30 May 2023, The Tablet

God is outside as well as within the Church, says theologian



God is outside as well as within the Church, says theologian

Anglican priest, theologian and ethicist, Professor Nigel John Biggar CBE (right) with Dr Michael Kinsella, National Director of Aid to the Church Ireland.
Sarah Mac Donald

To believe the Gospel of Christ is worth spreading does not imply that God is nowhere outside the Church, according Anglican priest and theologian, Professor Nigel Biggar.

Speaking to The Tablet in Dublin about the divine commission and colonialism, Professor Biggar, whose most recent book is Colonialism: A Moral Reckoning said, “God is outside the Church.”

The emeritus Regius Professor of Moral and Pastoral Theology at Oxford formerly held the chair of Theology and Ethics at Trinity College Dublin. He was in Dublin to deliver a talk on coping with the past and lessons from colonialism and cancel culture at the Church of the Assumption, Booterstown in Dublin, hosted by Skellig.

“God is outside the Church,” Professor Biggar said, arguing that the New Testament should make it clear that the Holy Spirit is not confined to the Church. “The Holy spirit is out there in the world. The world is God’s world and God was there first.”
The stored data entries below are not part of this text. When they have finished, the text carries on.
Relaxed surfaces of YHf3N4 (Cmmm)

Miller indices refer to the conventional cell with roughly a = 9.2 Å, b = 6.5 Å, c = 3.3 Å. A slab's termination, or an adsorbate's site, needn't be the most stable one. Unless it was free, the lattice is the bulk crystal's, which may come from another functional.

A (100) slab with HfN2Y beyond the crystal's formula (Hf7N10Y3), relaxed in r2SCAN:
20
Lattice="3.2488 0 0 0 6.5292 0 0 0 24.5033" pbc="T T F"
Y 0 3.265 7.609
N 1.624 1.511 7.679
N 1.624 5.018 7.679
Hf 0 0 7.804
N 0 0 9.879
Hf 1.624 1.684 9.976
N 0 3.265 9.964
Hf 1.624 4.845 9.976
Y 0 0 12.252
N 1.624 1.732 12.252
Hf 0 3.265 12.252
N 1.624 4.797 12.252
Hf 1.624 1.684 14.527
N 0 3.265 14.539
Hf 1.624 4.845 14.527
N 0 0 14.624
Hf 0 0 16.7
N 1.624 1.511 16.824
N 1.624 5.018 16.824
Y 0 3.265 16.894

A (100) slab with Hf2N2Y2 beyond the crystal's formula (Hf14N18Y6), relaxed in r2SCAN:
38
Lattice="6.4975 0 0 3.2488 6.5292 0 0 0 24.5033" pbc="T T F"
Y 3.229 3.291 7.584
Y 6.518 3.291 7.584
N 1.624 1.519 7.67
N 8.122 5.036 7.655
N 4.873 5.052 7.684
Hf 3.289 6.507 7.785
Hf 6.457 6.507 7.785
Hf 1.624 1.686 9.94
Hf 8.122 4.842 9.946
Hf 4.873 4.861 9.949
N 3.256 6.519 9.894
N 6.491 6.519 9.894
Hf 4.873 1.682 9.991
N 3.242 3.27 9.983
N 6.504 3.27 9.983
N 1.624 1.728 12.233
Y 0 0 12.252
Y 3.249 0 12.252
N 4.873 1.739 12.253
Hf 3.243 3.265 12.252
Hf 6.503 3.265 12.252
N 4.873 4.79 12.25
N 8.122 4.801 12.27
N 3.242 3.259 14.52
N 6.504 3.259 14.52
Hf 4.873 4.847 14.512
N 3.256 0.01 14.609
N 6.491 0.01 14.609
Hf 1.624 1.688 14.557
Hf 4.873 1.669 14.554
Hf 8.122 4.843 14.563
Hf 3.289 0.022 16.718
Hf 6.457 0.022 16.718
N 1.624 1.493 16.848
N 4.873 1.478 16.82
N 8.122 5.01 16.833
Y 3.229 3.238 16.92
Y 6.518 3.238 16.92
Relaxed structures: CoFe2Se4

In CoFe2Se4, every Co atom was replaced by Cu or Zn. Each began in the structure of CoFe2Se4, and the atoms and the lattice relaxed within its symmetry.

CoFe2Se4 (C2/m), spin-polarized, relaxed in PBEsol (our DFT code):
{"group": "C2/m", "cell": {"a": 11.756, "b": 3.467, "c": 5.917, "beta": 117.54}, "sites": [["Co", "2a", 0, 0, 0], ["Fe", "4i", 0.2387, 0.5, 0.695], ["Se", "4i", 0.1097, 0, 0.4502], ["Se", "4i", 0.1379, 0.5, 0.9822]]}

CoFe2Se4 (C2/m), spin-polarized, relaxed in vdW-DF2 (VASP) (doubtful):
{"group": "C2/m", "cell": {"a": 12.754, "b": 3.62, "c": 6.401, "beta": 117.7}, "sites": [["Co", "2a", 0, 0, 0], ["Fe", "4i", 0.2413, 0.5, 0.6964], ["Se", "4i", 0.1128, 0, 0.4465], ["Se", "4i", 0.1332, 0.5, 0.978]]}

CoFe2Se4 (C2/m), spin-polarized, relaxed in HSE06 (our DFT code) (doubtful):
{"group": "C2/m", "cell": {"a": 12.4, "b": 3.772, "c": 6.286, "beta": 119.09}, "sites": [["Co", "2a", 0, 0, 0], ["Fe", "4i", 0.2354, 0.5, 0.7112], ["Se", "4i", 0.1087, 0, 0.4425], ["Se", "4i", 0.1301, 0.5, 0.9771]]}

ZnFe2Se4 (C2/m), spin-polarized, unstable to distortion according to a learned potential, relaxed in vdW-DF2 (VASP):
{"group": "C2/m", "cell": {"a": 14.012, "b": 3.741, "c": 6.219, "beta": 116.24}, "sites": [["Fe", "4i", 0.2401, 0.5, 0.7098], ["Se", "4i", 0.1323, 0, 0.4671], ["Se", "4i", 0.1496, 0.5, 0.9889], ["Zn", "2a", 0, 0, 0]]}

ZnFe2Se4 (C2/m), spin-polarized, unstable to distortion according to a learned potential, relaxed in HSE06 (our DFT code) (doubtful):
{"group": "C2/m", "cell": {"a": 13.255, "b": 3.816, "c": 6.269, "beta": 116.94}, "sites": [["Fe", "4i", 0.2367, 0.5, 0.7196], ["Se", "4i", 0.1236, 0, 0.4542], ["Se", "4i", 0.1376, 0.5, 0.9804], ["Zn", "2a", 0, 0, 0]]}

ZnFe2Se4 (C2/m), spin-polarized, unstable to distortion according to a learned potential, relaxed in LDA (CP2K):
{"group": "C2/m", "cell": {"a": 12.553, "b": 3.575, "c": 5.947, "beta": 118.05}, "sites": [["Fe", "4i", 0.2481, 0.5, 0.7093], ["Se", "4i", 0.1243, 0, 0.4789], ["Se", "4i", 0.1471, 0.5, 0.9818], ["Zn", "2a", 0, 0, 0]]}

Relaxed structures: Cd5ZnS2Te4

In Cd5ZnS2Te4, every Cd atom was replaced by Mg, Hg or Pb. Each began in the structure of Cd5ZnS2Te4, and the atoms and the lattice relaxed within its symmetry.

Cd5ZnS2Te4 (Cm), relaxed in r2SCAN (VASP):
{"group": "Cm", "cell": {"a": 22.812, "b": 4.429, "c": 7.696, "beta": 109.52}, "sites": [["Cd", "2a", 0.0085, 0.5, 0.4879], ["Cd", "2a", 0.1698, 0.5, 0.0098], ["Cd", "2a", 0.336, 0, 0.9772], ["Cd", "2a", 0.3373, 0.5, 0.5296], ["Cd", "2a", 0.4961, 0.5, 0.0198], ["S", "2a", 0.0456, 0, 0.3765], ["S", "2a", 0.3767, 0.5, 0.8833], ["Te", "2a", 0.039, 0.5, 0.8753], ["Te", "2a", 0.2038, 0.5, 0.3929], ["Te", "2a", 0.2056, 0, 0.8473], ["Te", "2a", 0.377, 0, 0.3691], ["Zn", "2a", 0.1545, 0, 0.4812]]}

Mg5ZnS2Te4 (Cm), relaxed in PBEsol (VASP):
{"group": "Cm", "cell": {"a": 22.249, "b": 4.324, "c": 7.546, "beta": 109.57}, "sites": [["Mg", "2a", 0.0057, 0, 0.9744], ["Mg", "2a", 0.1596, 0, 0.4633], ["Mg", "2a", 0.1618, 0.5, 0.0252], ["Mg", "2a", 0.3326, 0, 0.9949], ["Mg", "2a", 0.49, 0, 0.5133], ["S", "2a", 0.1234, 0, 0.1161], ["S", "2a", 0.4573, 0.5, 0.6251], ["Te", "2a", 0.1226, 0.5, 0.6328], ["Te", "2a", 0.2935, 0.5, 0.1499], ["Te", "2a", 0.2943, 0, 0.6101], ["Te", "2a", 0.4636, 0, 0.1254], ["Zn", "2a", 0.3454, 0.5, 0.5195]]}

Hg5ZnS2Te4 (Cm), relaxed in PBEsol (VASP):
{"group": "Cm", "cell": {"a": 22.735, "b": 4.414, "c": 7.647, "beta": 109.43}, "sites": [["Hg", "2a", 0.0035, 0, 0.9859], ["Hg", "2a", 0.1621, 0, 0.4699], ["Hg", "2a", 0.1658, 0.5, 0.0234], ["Hg", "2a", 0.328, 0, 0.9834], ["Hg", "2a", 0.4926, 0, 0.5117], ["S", "2a", 0.1231, 0, 0.1154], ["S", "2a", 0.4546, 0.5, 0.6261], ["Te", "2a", 0.1233, 0.5, 0.6313], ["Te", "2a", 0.2954, 0.5, 0.1544], ["Te", "2a", 0.2956, 0, 0.6024], ["Te", "2a", 0.4591, 0, 0.1244], ["Zn", "2a", 0.3467, 0.5, 0.5218]]}

Pb5ZnS2Te4 (Cm), relaxed in PBEsol (VASP):
{"group": "Cm", "cell": {"a": 18.531, "b": 4.349, "c": 10.318, "beta": 114.2}, "sites": [["Pb", "2a", 0.1279, 0.5, 0.2879], ["Pb", "2a", 0.139, 0, 0.8483], ["Pb", "2a", 0.2976, 0, 0.621], ["Pb", "2a", 0.4618, 0.5, 0.9929], ["Pb", "2a", 0.4827, 0, 0.4758], ["S", "2a", 0.1226, 0, 0.1186], ["S", "2a", 0.4937, 0.5, 0.3165], ["Te", "2a", 0.1651, 0.5, 0.6506], ["Te", "2a", 0.3091, 0.5, 0.4142], ["Te", "2a", 0.3179, 0, 0.0346], ["Te", "2a", 0.4781, 0, 0.7937], ["Zn", "2a", 0.3544, 0.5, 0.196]]}

Hg5ZnS2Te4 (Cm), held on the lattice of Cd5ZnS2Te4, relaxed in r2SCAN (VASP):
{"group": "Cm", "cell": {"a": 22.811, "b": 4.429, "c": 7.696, "beta": 109.51}, "sites": [["Hg", "2a", 0.0073, 0.5, 0.4888], ["Hg", "2a", 0.1723, 0.5, 0.0195], ["Hg", "2a", 0.3329, 0, 0.9728], ["Hg", "2a", 0.3391, 0.5, 0.5307], ["Hg", "2a", 0.4968, 0.5, 0.0157], ["S", "2a", 0.046, 0, 0.3749], ["S", "2a", 0.3768, 0.5, 0.8843], ["Te", "2a", 0.0405, 0.5, 0.8754], ["Te", "2a", 0.2036, 0, 0.8452], ["Te", "2a", 0.2047, 0.5, 0.3986], ["Te", "2a", 0.3764, 0, 0.3658], ["Zn", "2a", 0.1536, 0, 0.4782]]}

Hg5ZnS2Te4 (Cm), held on the lattice of Cd5ZnS2Te4, relaxed in PBEsol (VASP):
{"group": "Cm", "cell": {"a": 22.618, "b": 4.388, "c": 7.623, "beta": 109.54}, "sites": [["Hg", "2a", 0.0072, 0.5, 0.4879], ["Hg", "2a", 0.1723, 0.5, 0.0189], ["Hg", "2a", 0.3338, 0, 0.9744], ["Hg", "2a", 0.3385, 0.5, 0.5306], ["Hg", "2a", 0.4968, 0.5, 0.015], ["S", "2a", 0.0452, 0, 0.3738], ["S", "2a", 0.377, 0.5, 0.8847], ["Te", "2a", 0.0409, 0.5, 0.875], ["Te", "2a", 0.2041, 0, 0.8454], ["Te", "2a", 0.2047, 0.5, 0.3993], ["Te", "2a", 0.3763, 0, 0.3668], ["Zn", "2a", 0.1532, 0, 0.4782]]}

Relaxed structures: BaLaAl2Ge2

Films of BaLaAl2Ge2 with (11-20) faces were cut to different thicknesses. Each has the bulk's composition, and bare surfaces. Indices refer to the conventional cell of the ordered crystal (P-3m1). The in-plane lattice was held at the bulk's, and all atoms relaxed.

The (11-20) surface of BaLaAl2Ge2 (P-3m1), 4.3 Å film, relaxed in r2SCAN:
12
Lattice="9.7589 0 0 0 7.4313 0 0 0 15.1387" pbc="T T F"
Al 2.483 0.998 6.343
Ba 0 3.716 6.295
Al 7.276 6.433 6.343
La 4.879 3.716 6.555
Ge 6.982 1.41 6.713
Ge 2.777 6.022 6.713
Ge 2.777 2.306 8.426
Ge 6.982 5.125 8.426
La 4.879 0 8.584
Ba 0 0 8.843
Al 7.276 2.718 8.796
Al 2.483 4.714 8.796

The (11-20) surface of BaLaAl2Ge2 (P-3m1), 4.3 Å film, relaxed in PBEsol:
12
Lattice="9.4595 0 0 0 7.4119 0 0 0 15.1387" pbc="T T F"
Al 2.426 1.028 6.338
Al 7.034 6.384 6.338
Ba 0 3.706 6.36
La 4.73 3.706 6.566
Ge 6.766 1.392 6.696
Ge 2.694 6.02 6.696
Ge 2.694 2.314 8.443
Ge 6.766 5.098 8.443
La 4.73 0 8.573
Ba 0 0 8.779
Al 7.034 2.678 8.801
Al 2.426 4.734 8.801

The (11-20) surface of BaLaAl2Ge2 (P-3m1), 6.4 Å film, relaxed in r2SCAN:
18
Lattice="9.7589 0 0 0 7.4313 0 0 0 17.2775" pbc="T T F"
Ba 0 3.716 6.15
Al 2.676 1.117 6.399
Ge 7.006 1.374 6.43
Ge 2.753 6.057 6.43
Al 7.082 6.315 6.399
La 4.879 3.716 6.473
Ba 0 0 8.639
La 4.879 0 8.639
Ge 2.792 2.423 8.639
Al 7.188 2.476 8.639
Al 2.571 4.955 8.639
Ge 6.967 5.008 8.639
Ge 7.006 1.374 10.848
La 4.879 3.716 10.804
Ge 2.753 6.057 10.848
Al 2.676 1.117 10.878
Al 7.082 6.315 10.878
Ba 0 3.716 11.128

The (11-20) surface of BaLaAl2Ge2 (P-3m1), 6.4 Å film, relaxed in PBEsol:
18
Lattice="9.4595 0 0 0 7.4119 0 0 0 17.2775" pbc="T T F"
Ba 0 3.706 6.236
Al 2.633 1.129 6.397
Ge 6.759 1.369 6.416
Ge 2.701 6.043 6.416
Al 6.826 6.283 6.397
La 4.73 3.706 6.513
Ba 0 0 8.639
La 4.73 0 8.639
Ge 2.71 2.429 8.639
Al 6.967 2.451 8.639
Al 2.493 4.961 8.639
Ge 6.749 4.983 8.639
La 4.73 3.706 10.765
Al 2.633 1.129 10.88
Ge 6.759 1.369 10.861
Ge 2.701 6.043 10.861
Al 6.826 6.283 10.88
Ba 0 3.706 11.042

The (11-20) surface of BaLaAl2Ge2 (P-3m1), 8.6 Å film, relaxed in r2SCAN:
24
Lattice="9.7589 0 0 0 7.4313 0 0 0 19.4162" pbc="T T F"
Ba 0 3.716 6.104
Al 2.776 1.17 6.246
Al 6.983 6.261 6.246
Ge 7.017 1.347 6.447
La 4.879 3.716 6.438
Ge 2.742 6.084 6.447
Ba 0 0 8.442
La 4.879 0 8.645
Ge 2.678 2.41 8.554
Al 7.145 2.488 8.626
Al 2.614 4.943 8.626
Ge 7.081 5.021 8.554
Al 2.614 1.227 10.791
La 4.879 3.716 10.771
Al 7.145 6.204 10.791
Ge 7.081 1.305 10.862
Ge 2.678 6.126 10.862
Ba 0 3.716 10.974
La 4.879 0 12.979
Ge 2.742 2.369 12.969
Ge 7.017 5.063 12.969
Al 6.983 2.546 13.171
Al 2.776 4.886 13.171
Ba 0 0 13.312

The (11-20) surface of BaLaAl2Ge2 (P-3m1), 8.6 Å film, relaxed in PBEsol:
24
Lattice="9.4595 0 0 0 7.4119 0 0 0 19.4162" pbc="T T F"
Ba 0 3.706 6.208
Al 2.788 1.164 6.255
Al 6.671 6.247 6.255
Ge 6.741 1.345 6.445
Ge 2.718 6.067 6.445
La 4.73 3.706 6.481
Ba 0 0 8.446
Ge 2.587 2.413 8.552
Al 6.943 2.474 8.633
Al 2.516 4.938 8.633
Ge 6.872 4.999 8.552
La 4.73 0 8.697
La 4.73 3.706 10.719
Al 2.516 1.232 10.783
Al 6.943 6.18 10.783
Ge 6.872 1.293 10.864
Ge 2.587 6.119 10.864
Ba 0 3.706 10.97
La 4.73 0 12.935
Ge 2.718 2.361 12.971
Ge 6.741 5.051 12.971
Ba 0 0 13.208
Al 6.671 2.542 13.162
Al 2.788 4.87 13.162
Relaxed structures: RuTi

Films of RuTi with (110) faces were cut to different thicknesses. Each has the bulk's composition, and bare surfaces. The in-plane lattice was held at the bulk's, and all atoms relaxed.

The (110) surface of RuTi (Pm-3m), 4.3 Å film, relaxed in r2SCAN (VASP):
4
Lattice="3.0699 0 0 0 4.3415 0 0 0 15.1544" pbc="T T F"
Ti 0 2.171 6.532
Ru 1.535 0 6.629
Ru 1.535 2.171 8.526
Ti 0 0 8.623

The (110) surface of RuTi (Pm-3m), 4.3 Å film, relaxed in PBEsol (GPAW):
4
Lattice="3.0467 0 0 0 4.3087 0 0 0 15.1544" pbc="T T F"
Ti 0 2.154 6.534
Ru 1.523 0 6.638
Ru 1.523 2.154 8.517
Ti 0 0 8.621

The (110) surface of RuTi (Pm-3m), 8.6 Å film, relaxed in r2SCAN (VASP):
8
Lattice="3.0699 0 0 0 4.3415 0 0 0 19.4631" pbc="T T F"
Ti 0 2.171 6.478
Ru 1.535 0 6.609
Ti 0 0 8.618
Ru 1.535 2.171 8.649
Ru 1.535 0 10.814
Ti 0 2.171 10.846
Ru 1.535 2.171 12.854
Ti 0 0 12.985

The (110) surface of RuTi (Pm-3m), 12.9 Å film, relaxed in r2SCAN (VASP):
12
Lattice="3.0699 0 0 0 4.3415 0 0 0 23.7718" pbc="T T F"
Ti 0 2.171 6.442
Ru 1.535 0 6.607
Ti 0 0 8.598
Ru 1.535 2.171 8.642
Ru 1.535 0 10.811
Ti 0 2.171 10.798
Ti 0 0 12.974
Ru 1.535 2.171 12.961
Ru 1.535 0 15.13
Ti 0 2.171 15.174
Ru 1.535 2.171 17.165
Ti 0 0 17.33

The (110) surface of RuTi (Pm-3m), 17.2 Å film, relaxed in r2SCAN (VASP):
16
Lattice="3.0699 0 0 0 4.3415 0 0 0 28.0805" pbc="T T F"
Ti 0 2.171 6.416
Ru 1.535 0 6.584
Ti 0 0 8.574
Ru 1.535 2.171 8.621
Ru 1.535 0 10.794
Ti 0 2.171 10.771
Ti 0 0 12.948
Ru 1.535 2.171 12.956
Ru 1.535 0 15.125
Ti 0 2.171 15.132
Ti 0 0 17.309
Ru 1.535 2.171 17.287
Ru 1.535 0 19.46
Ti 0 2.171 19.507
Ru 1.535 2.171 21.496
Ti 0 0 21.665

The (110) surface of RuTi (Pm-3m), 17.2 Å film, relaxed in PBEsol (GPAW):
16
Lattice="3.0467 0 0 0 4.3087 0 0 0 28.0805" pbc="T T F"
Ti 0 2.154 6.471
Ru 1.523 0 6.636
Ti 0 0 8.621
Ru 1.523 2.154 8.655
Ru 1.523 0 10.816
Ti 0 2.154 10.8
Ti 0 0 12.959
Ru 1.523 2.154 12.963
Ru 1.523 0 15.118
Ti 0 2.154 15.121
Ti 0 0 17.281
Ru 1.523 2.154 17.265
Ru 1.523 0 19.425
Ti 0 2.154 19.46
Ru 1.523 2.154 21.444
Ti 0 0 21.609

Relaxed surfaces of Ga2GeSnTe2 (R3m)

Miller indices refer to the conventional cell with roughly a = 4.2 Å, c = 35.8 Å. A slab's termination, or an adsorbate's site, needn't be the most stable one. Unless it was free, the lattice is the bulk crystal's, which may come from another functional.

A (0001) slab (2 Ga, 1 Ge, 1 Sn and 2 Te atoms), relaxed in r2SCAN+rVV10 with the first 2 atoms held:
6
Lattice="4.1763 0 0 -2.0882 3.6168 0 0 0 22.6651" pbc="T T F"
Sn 2.088 1.206 10.969
Ge 0 2.411 11.906
Te 0 0 7.141
Ga 2.088 1.206 8.351
Ga 0 2.411 14.323
Te 0 0 15.525

A (11-20) slab (12 Ga, 6 Ge, 6 Sn and 12 Te atoms), relaxed in r2SCAN+rVV10:
36
Lattice="7.2336 0 0 2.4112 11.8655 0 0 0 24.7208" pbc="T T F"
Ge 2.11 0.344 6.492
Te 7.235 4.015 7.149
Te 2.488 7.776 7.068
Ga 2.111 2.579 7.53
Sn 6.815 11.46 7.505
Ga 7.559 8.937 7.704
Sn 3.764 11.401 9.049
Ge 6.125 0.539 9.239
Ga 6.083 2.974 9.216
Te 3.629 4.049 9.178
Ga 3.652 8.774 9.196
Te 6.025 7.491 9.31
Ge 2.462 0.504 11.232
Ga 2.46 2.924 11.322
Te 7.283 4.108 11.35
Te 2.441 7.587 11.288
Ga 7.255 8.771 11.366
Sn 7.301 11.399 11.361
Ga 6.076 2.924 13.399
Te 3.666 4.108 13.371
Te 6.058 7.587 13.432
Ga 3.638 8.771 13.355
Sn 3.685 11.399 13.359
Ge 6.079 0.504 13.488
Te 2.408 7.491 15.411
Ge 2.508 0.539 15.481
Ga 2.466 2.974 15.504
Te 7.245 4.049 15.543
Ga 7.269 8.774 15.525
Sn 7.381 11.401 15.671
Ga 3.942 8.937 17.017
Ga 5.728 2.579 17.191
Sn 3.198 11.46 17.216
Te 3.618 4.015 17.571
Te 6.105 7.776 17.652
Ge 5.726 0.344 18.228

A (0 1 -1 14) slab (10 Ga, 5 Ge, 5 Sn and 10 Te atoms), relaxed in r2SCAN+rVV10 with the first 18 atoms held:
30
Lattice="4.1763 0 0 0 20.6317 0 0 0 27.3798" pbc="T T F"
Te 0 12.088 11.3
Ga 0 3.477 11.629
Ga 2.088 13.771 11.598
Sn 0 18.235 11.659
Ge 2.088 19.76 11.732
Te 2.088 5.155 11.92
Te 2.088 9.129 13.38
Ga 2.088 0.518 13.709
Ga 0 10.812 13.678
Sn 2.088 15.276 13.739
Ge 0 16.802 13.812
Te 0 2.196 14
Te 0 6.171 15.46
Ga 2.088 7.854 15.758
Sn 0 12.317 15.819
Ga 0 18.191 15.789
Ge 2.088 13.843 15.892
Te 2.088 19.869 16.08
Te 0 18.148 7.345
Ga 2.088 19.646 8.179
Te 2.088 15 9.203
Ge 0 2.669 9.266
Ga 0 16.634 9.596
Sn 2.088 1.052 9.857
Ge 0 10.392 17.707
Ga 2.088 15.312 17.804
Te 0 16.943 18.182
Sn 2.088 8.834 18.291
Ga 0 12.294 19.162
Te 2.088 13.746 20.025

A (10-11) slab (10 Ga, 5 Ge, 5 Sn and 10 Te atoms), relaxed in r2SCAN+rVV10 with the first 15 atoms held:
30
Lattice="4.1763 0 0 -2.0882 11.9266 0 0 0 32.0068" pbc="T T F"
Te 0 8.026 12.06
Ga 0 3.366 12.534
Ge 0 0.963 12.778
Sn 2.088 0.152 14.072
Ga 0 9.475 14.337
Te 0 4.807 14.811
Te 2.088 8.392 15.658
Ga 2.088 3.732 16.132
Ge 2.088 1.328 16.376
Sn 0 0.518 17.67
Ga 2.088 9.841 17.935
Te 2.088 5.173 18.409
Te 0 8.757 19.257
Ga 0 4.098 19.73
Ge 0 1.694 19.974
Te 0 3.917 7.449
Ga 0 10.182 8.113
Te 2.088 8.469 8.196
Ga 2.088 3.008 8.666
Ge 2.088 0.507 9.021
Sn 2.088 11.785 10.475
Ga 2.088 9.222 10.882
Te 2.088 4.268 11.121
Sn 2.088 0.95 21.301
Ga 0 10.277 21.464
Te 0 5.053 22.273
Ga 2.088 3.512 22.995
Te 2.088 9.581 22.972
Ge 2.088 1.343 23.956
Sn 2.088 11.902 24.924

Relaxed surfaces of MgI2 (P42/mnm)

Miller indices refer to the conventional cell with roughly a = 6.9 Å, c = 4.3 Å. A slab's termination, or an adsorbate's site, needn't be the most stable one. Unless it was free, the lattice is the bulk crystal's, which may come from another functional.

A (211) slab (20 I and 10 Mg atoms), relaxed in r2SCAN with the first 8 atoms held:
30
Lattice="8.2425 0 0 3.8261 10.1508 0 0 0 26.0115" pbc="T T F"
I 6.107 0.506 11.243
I 7.579 7.721 12.232
I 3.458 7.183 12.79
Mg 3.826 0.351 13.006
Mg 5.739 5.426 13.006
I 8.02 3.67 13.222
I 3.899 3.131 13.779
I 1.545 0.196 14.769
I 3.691 3.207 6.701
I 7.924 1.858 7.738
I 7.623 9.016 7.699
Mg 2.336 1.177 8.061
I 3.483 7.965 8.396
Mg 3.445 5.25 8.506
I 9.148 5.257 9.499
Mg 9.259 8.192 9.864
I 5.407 4.469 10.293
Mg 7.851 2.762 10.505
I 2.048 1.225 10.807
I 9.431 9.628 15.205
Mg 3.627 8.091 15.506
I 6.072 6.384 15.718
Mg 2.219 2.661 16.147
I 2.331 5.596 16.513
Mg 8.033 5.603 17.505
I 7.996 2.887 17.615
Mg 9.142 9.676 17.95
I 3.855 1.837 18.313
I 3.555 8.995 18.274
I 7.787 7.645 19.311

Of what the Christian gospel has to add to people of other faiths, he said, “First of all it can illuminate things that people already intuit but are not quite sure of. Sometimes it does result in a radical change as well as a kind of clarification.”

He dismissed the assumption that “Christian missionaries were the lackeys of empire” and were “complicit in the abuses of colonial rule” as he did not think colonial rule was always abusive.

Stating that colonial officials on the whole did not want missionaries in the colonies, he cited the East India Company’s ban on missionaries in India until the early part of the 19th century.

“It is often the case, whether in New Zealand or Canada, missionaries were among humanitarians who lobbied the imperial government to stop abuses.”

Professor Biggar said those who cancel do so “because they can’t answer” and questioned why management in publishing houses and universities are “so willing to indulge the illiberal clamouring of woke junior members”. 

“It is fine for young colleagues or any colleagues to have progressive opinions. But I don’t quite understand why the adults in some publishing houses or universities yield so readily,” he said.

He blamed European post-modernist philosophies for encouraging people to regard all hierarchies and all social orders as “designed to entrench oppressive power” and which must be uprooted “by whatever means possible”.